22. Settlement of Promissory Notes Receivable

 

On March 19, 2018, the Company entered into a non-binding letter of intent (the “Letter of Intent”) to acquire Say Media, a media and publishing technology company. Pursuant to the Letter of Intent, Maven loaned Say Media $1,000,000 under a secured promissory note dated March 26, 2018 payable on the six month anniversary of the earlier of (i) the termination of the Letter of Intent, or (ii) if Maven and Say Media should execute a definitive agreement (as defined in the Letter of Intent), the termination of the definitive agreement (such date, the “Maturity Date”). Pursuant to the secured promissory note, interest accrues at a rate of 5% per annum, with all accrued and unpaid interest payable on the Maturity Date, with prepayment permitted at any time without premium or penalty.
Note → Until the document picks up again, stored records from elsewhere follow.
AlSBr (space group P3m1) by HSE06+D3(BJ) (remark: doubtful: it includes the strain energy of another functional's geometry) => ΔH_f -1.35 eV atom⁻¹
InCoMn2 (space group P4mm) by DFT-PBEsol (remark: doubtful) => bulk modulus B 137 GPa
BeZnSe2 (space group I-42d), +3% [110]/[001] shear strain by DD-r2SCANH => theoretical band gap E_g 3.98 eV
BiCuOTe (space group P4/nmm), +1.5% [100] uniaxial strain, lateral dimensions fixed by rev-vdW-DF2 => theoretical band gap E_g 0.00 eV [experiment: unstrained BiCuOTe (P4/nmm): band gap 0.4 eV (optical measurement)]
Al4Ga2N3As3 (space group Cm), +1.6% strain applied along the [100] axis by DFT-PBEsol => mean atomic volume 16.1 Å³/atom
ordered Ge0.375Si0.625 (space group R3m) by DFT (r2SCAN) => mean atomic volume 21.1 Å³/atom
Al4NP2Bi (space group P-4m2) by PET-MAD-S 1.6 (machine-learned potential) => modulus of rigidity (Hill average) 34.29 GPa, Young's modulus E in the Hill approximation 90.28 GPa, elastic constant C11 120.0 GPa, elastic constant C12 59.55 GPa, elastic constant C13 65.96 GPa, elastic constant C33 114.6 GPa
In2MnS2Se2 (space group P1) by r2SCAN+rVV10 => maximum site-projected spin moment 4.339 μB
Rh2BaGeAs (space group I4mm), ε_biax = +1.5% in the (001) plane by hybrid DFT (HSE06) (remark: without LO-TO splitting) => highest optical phonon frequency at Γ 256 cm⁻¹
Zn4Cd3S6Se (space group R3m) by optB88-vdW (remark: doubtful: it includes the strain energy of another functional's geometry) => ΔH_f -0.80 eV atom⁻¹
PtPdGeSi (space group Pmc21) by MACE-MPA-0 (machine-learned potential) => ΔH_f -0.52 eV atom⁻¹
Rb2LiSb (space group Cmcm) by hybrid DFT (HSE06) => mean atomic volume 39.6 Å³/atom
Nb2TaTiN4 (space group P4mm), keeping the HfTaNb2N4 lattice by hybrid DFT (HSE06) => electronic density of states near the Fermi level (within about 0.2 eV) 0.383 states/eV per atom
KNaLiAs (space group R3m) by DFT-PBEsol => mean atomic volume 27.4 Å³/atom
ordered Mg0.5Hg0.5S0.25Se0.75 (space group P3m1) by hybrid DFT (HSE06) => ΔH_f -0.85 eV atom⁻¹
Zr3SnH (space group Pm-3m) by BEEF-vdW => lowest ω_opt(Γ) (< 0 if imaginary) 143.8 cm⁻¹
In2K3I5 (space group C2/m) by DFT (r2SCAN) => theoretical band gap E_g 2.73 eV
ordered Mg0.4Cd0.6Se0.6S0.4 (space group Cm) by SCAN+rVV10 => directionally averaged hole effective mass (harmonic mean) 0.443 m_0
Be4Si3CN8 (space group C2), -1.2% strain applied along the [001] axis by DFT-PBEsol => theoretical smallest direct gap 3.483 eV
PbPtAsO6 (space group P312) by hybrid DFT (HSE06) => mean atomic volume 12.3 Å³/atom
ordered RbLiTe0.5Se0.5 (space group Imma), +2% [001] uniaxial strain, lateral dimensions fixed by mBEEF => E_strained − E_unstrained 0.885 meV atom⁻¹, uniaxial tensile stress (negative in compression) 0.509 GPa
Cu2Si (space group P-62m) by DFT-PBEsol => lowest ω_opt(Γ) (< 0 if imaginary) 87.76 cm⁻¹, basal-plane ρ_e-ph at 300 K 15.08 micro-ohm cm, phonon-limited resistivity along the c axis at 300 K 16.47 micro-ohm cm, λ_ep 0.324, electronic mean free path ℓ at 300 K 11.23 nm
Cu2ZnGeTe4 (space group I-4), -1% uniaxial strain along [100] by HISS+SOC => theoretical band gap E_g 0.77 eV
VTa2CN2 (space group Pm) by r2SCAN+SOC => ΔH_f -0.90 eV atom⁻¹
AlCdIrTi (space group F-43m) by GW (G0W0@r2SCAN) => theoretical band gap E_g 0.61 eV
NiRuZrSi2 (space group I-4m2) by PBEsol+DMFT => maximum long-time d-shell magnetic moment in the paramagnetic phase 0.064 μB, largest equal-time local magnetic moment of any d shell 1.405 μB, quasiparticle mass enhancement 1/Z 1.096
Zr2HfLu (space group Cmmm), keeping the ScHfZr2 lattice by DFT-PBEsol => electronic density of states near the Fermi level (within about 0.2 eV) 1.331 states/eV per atom, mean Fermi velocity ⟨v_F⟩ 4.128 10⁵ m/s, Drude ħω_p (rms average over x, y and z) 5.740 eV, product of resistivity and electron mean free path, averaged over directions 6.995 10⁻¹⁶ Ω m²
Sr2PtO4 (space group Imma) by DFT (r2SCAN) => theoretical smallest direct gap 1.569 eV
B20 RuGe (space group P213), +1% uniaxial strain along [110], other dimensions held by DFT (r2SCAN) => lowest ω_opt(Γ) (< 0 if imaginary) 118.8 cm⁻¹
Ag3PS4 (space group P-43m), ε_biax = +1% in the (111) plane by SOGGA11 => lowest ω_opt(Γ) (< 0 if imaginary) 14.15 cm⁻¹
BaSi2 (space group P4332) by PET-OMAD-S (machine-learned potential) => v_L (polycrystal) 4.700 km/s, transverse elastic wave velocity in the polycrystal 2.774 km/s, Θ_D (elastic) 313.8 K [experiment: BaSi2 (Pnma): longitudinal speed of sound 4.1 km/s (measured sound velocity), Debye temperature 260 K]
FeLaSr2O6 (space group Fm-3m) by PBEsol+U (remark: not the ground state; without LO-TO splitting) => highest optical phonon frequency at Γ 699 cm⁻¹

{"compound": "Be2H4BNO3F2", "space_group": "R3", "system": "Sn substituting for B, 1 in 4", "method": "r2SCAN+D3(BJ)", "energy of substitution [eV]": 5.29}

Calculations on Be₂Cd₃SSe₄ in I4̄m2, no. 119 with PET-MAD-S 1.6 (machine-learned potential) yield an atomic volume of 23 Å³ per atom.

In the event of default, interest would accrue at a rate of 10%.

 

Additional promissory notes were issued as follows: (1) on July 23, 2018, a secured promissory note in the principal amount of $250,000, with the Maturity Date and interest terms as set forth above; (2) on August 21, 2018, a senior secured promissory note in the principal amount of $322,363, due and payable on February 21, 2019, with interest terms as set forth above; (3) on November 30, 2018, a senior secured promissory note in the principal amount of $4,322,166, due and payable on or before the first business day following the earlier of (i) the consummation of the Closing, as defined under the Say Media Merger Agreements, and (ii) February 21, 2019, with interest terms as outlined above. As of December 12, 2018, the aggregate outstanding principal amounts totaled $5,894,529, with respect to the foregoing promissory notes.

 

On December 12, 2018, pursuant to the Say Media Merger Agreements entered into on October 12, 2018 and amended on October 17, 2018, the Company settled the promissory notes receivable by effectively forgiving $3,366,031 of the balance due at closing as reflected on the consolidated statements of operations. The remainder of the outstanding principal amounts of the promissory notes consisting of $2,078,498, advanced for payments owed in connection with the closing of the Say Media Merger, and $450,000, advanced for acquisition-related legal fees of Say Media, were reflected as part of the purchase price.